▶ _Aim of the exercise_
Start with the first line of the records below. Output each line exactly, ending with the one that contains "ordered InGa0.5Al0.5S3; P-6m2;".

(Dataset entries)
| crystal | symmetry | system | theory | theoretical smallest direct gap [eV] | expt. |
|---|---|---|---|---|---|
| orthorhombic HAlO<sub>2</sub> | Pmn2<sub>1</sub> | - | GW (G₀W₀@PBE) | 8.357 | - |
| hexagonal ordered Si<sub>0.5</sub>Ge<sub>0.5</sub> | P-6m2 | - | HSE06 | 0.831 | - |
| w-BN | P63mc | - | PBE0@PBE | 10.66 | BN (hexagonal (layered), P63/mmc): smallest direct gap 6.42 eV (film, 300 K, photocurrent excitation spectroscopy) |
| cubic WO<sub>3</sub> | Pm-3m | ε_[001] = -1.5%, uniaxial | HSE06@PBE | 3.206 | unstrained WO3 (P21/c): smallest direct gap 3.5 eV (direct optical gap, photoelectrochemical) |
| cubic perovskite TiSrO<sub>3</sub> | - | - | PBE | 2.232 | smallest direct gap 3.75 eV (perovskite, ellipsometry) |
| monoclinic Al<sub>2</sub>Ga<sub>2</sub>N<sub>3</sub>P | Pm | - | HSE06@PBE | 1.226 | - |
| AgInAsI | R3m | -4.5% biaxial strain in the (11-20) plane | PBE+D3 | 0.160 | - |
| cubic LiH | Fm-3m | under uniaxial strain of +1.6% in the [111] direction, other dimensions fixed | PBEsol | 2.737 | - |
| calcite-type AlBO<sub>3</sub> | - | - | HSE06 | 7.936 | - |
| orthorhombic HfO<sub>2</sub> | Pbcn | P = 6 GPa | r2SCAN | 5.460 | HfO2 (phase not stated) at ambient pressure: smallest direct gap 5.9 eV |
| tetragonal ordered Ge<sub>0.5</sub>Si<sub>0.5</sub>O<sub>2</sub> | I-4 | - | PBEsol | 4.803 | - |
| monoclinic NbTaO<sub>5</sub> | P2/m | P = 20 GPa | r2SCAN | 3.329 | - |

DFT results

compound; space group; system; functional; remark; result; measured
ordered InGa0.5Al0.5S3; P-6m2; -; PBEsol; -; volume 20.7 Å³/atom; -
ordered Cd0.5Zn0.5O; R-3m; on the lattice of MgZnO2; LDA; -; hole mass (harmonic mean over directions) 0.640 m_e; -
BeBrCl; Ima2; -; HSE06@PBE; -; computed smallest direct gap 7.049 eV; -
PbZn3Se2Te2; Cm; +2.4% biaxial strain in the (010) plane, other dimensions held; HSE06@PBE; -; computed band gap 1.50 eV; -
ordered Sn0.375Si0.625; P3m1; -; PBE; -; lowest optical phonon at the zone centre (negative if imaginary) 34.69 cm⁻¹; -
ordered Ta1.5Nb0.5O5; Pm; -3.6% biaxial strain in the (001) plane; PET-OMAD-S (machine-learned potential); -; volume 13.3 Å³/atom; -
ordered Ge1.5Si1.5N4; Pm; -1% biaxial strain in the (100) plane; LDA; doubtful; electron effective mass 0.49 m_e; -
lanthanum scandium oxide LaScO3; R-3c; at 2 GPa; PBE; -; volume 13.4 Å³/atom; LaScO3 (Pnma) at ambient pressure: volume 13.31 Å³/atom (diffraction)
manganese gallium nitride Mn3GaN; P4/mmm; -1.5% biaxial strain in the (001) plane; MACE-MPA-0 (machine-learned potential); not the ground state; volume 10.8 Å³/atom; unstrained Mn3GaN (Pm-3m): volume 11.85 Å³/atom (diffraction)
cadmium chromium selenide CdCrSe2; R3m; -; r2SCAN; -; computed band gap 0.00 eV; -
YScSi2O7; C2; +0.75% biaxial strain in the (001) plane; PBE; -; "longest distance from Sc to its first shell of neighbours 2.161 Å; strain normal to the (001) plane -0.777 %"; -
titanium nickel antimonide TiNi2Sb; P63/mmc; -; SevenNet-0 (machine-learned potential); -; bulk modulus 144 GPa; -
MgTe; Fm-3m; +2% uniaxial strain along [111]; r2SCAN+D3(BJ)+SOC; -; "energy relative to the unstrained cell 2.723 meV/atom; uniaxial stress, positive in tension 1.700 GPa"; -
zinc-blende CdS; F-43m; -; PBEsol; -; computed smallest direct gap 0.989 eV; band gap 2.42 eV (sphalerite, 298 K)
Na2GeO3; Cmc21; at 10 GPa; r2SCAN; -; hole mass (harmonic mean over directions) 3.119 m_e; -
scandium copper gallium oxide ScCu2GaO4; C2/m; -; WC; doubtful: it includes the strain energy of another functional's geometry; formation energy -1.85 eV/atom; -
LiCrPBr; P3m1; +4.5% biaxial strain in the (0001) plane; PBE; -; largest spin moment on one atom 2.823 μB; -
ordered In0.5Al0.5As0.5Sb0.5; P-4m2; -; r2SCAN; -; lowest optical phonon at the zone centre (negative if imaginary) 46.76 cm⁻¹; -
ordered ZnSe0.5Te0.5; R3m; -; PBE; -; formation energy -0.56 eV/atom; -
cobalt platinum silicide CoPt3Si4; Pm; +1.5% shear strain between [010] and [001]; PBE; -; "density of states within about 0.2 eV of the Fermi level 0.289 states/eV per atom; energy relative to the unstrained cell 1.066 meV/atom; shear stress 1.557 GPa"; -
Ba2N; R-3m; at 0.5 GPa; PW91; -; computed band gap 0.00 eV; Ba2N (R-3m) at ambient pressure: band gap 0 eV (metallic, no gap)
Ni2GeO4; Fd-3m; +1.5% biaxial strain in the (001) plane, other dimensions held; PBEsol; doubtful; electron effective mass 0.76 m_e; -
Al3AsSb2; P3m1; -; WC; -; computed band gap 0.38 eV; -
ordered GeHf0.5Zr0.5O3; P4/mmm; -; LAK; doubtful; electron effective mass 0.31 m_e; -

▶ _Answer for the task_
| crystal | symmetry | system | theory | theoretical smallest direct gap [eV] | expt. |
|---|---|---|---|---|---|
| orthorhombic HAlO<sub>2</sub> | Pmn2<sub>1</sub> | - | GW (G₀W₀@PBE) | 8.357 | - |
| hexagonal ordered Si<sub>0.5</sub>Ge<sub>0.5</sub> | P-6m2 | - | HSE06 | 0.831 | - |
| w-BN | P63mc | - | PBE0@PBE | 10.66 | BN (hexagonal (layered), P63/mmc): smallest direct gap 6.42 eV (film, 300 K, photocurrent excitation spectroscopy) |
| cubic WO<sub>3</sub> | Pm-3m | ε_[001] = -1.5%, uniaxial | HSE06@PBE | 3.206 | unstrained WO3 (P21/c): smallest direct gap 3.5 eV (direct optical gap, photoelectrochemical) |
| cubic perovskite TiSrO<sub>3</sub> | - | - | PBE | 2.232 | smallest direct gap 3.75 eV (perovskite, ellipsometry) |
| monoclinic Al<sub>2</sub>Ga<sub>2</sub>N<sub>3</sub>P | Pm | - | HSE06@PBE | 1.226 | - |
| AgInAsI | R3m | -4.5% biaxial strain in the (11-20) plane | PBE+D3 | 0.160 | - |
| cubic LiH | Fm-3m | under uniaxial strain of +1.6% in the [111] direction, other dimensions fixed | PBEsol | 2.737 | - |
| calcite-type AlBO<sub>3</sub> | - | - | HSE06 | 7.936 | - |
| orthorhombic HfO<sub>2</sub> | Pbcn | P = 6 GPa | r2SCAN | 5.460 | HfO2 (phase not stated) at ambient pressure: smallest direct gap 5.9 eV |
| tetragonal ordered Ge<sub>0.5</sub>Si<sub>0.5</sub>O<sub>2</sub> | I-4 | - | PBEsol | 4.803 | - |
| monoclinic NbTaO<sub>5</sub> | P2/m | P = 20 GPa | r2SCAN | 3.329 | - |

DFT results

compound; space group; system; functional; remark; result; measured
ordered InGa0.5Al0.5S3; P-6m2; -; PBEsol; -; volume 20.7 Å³/atom; -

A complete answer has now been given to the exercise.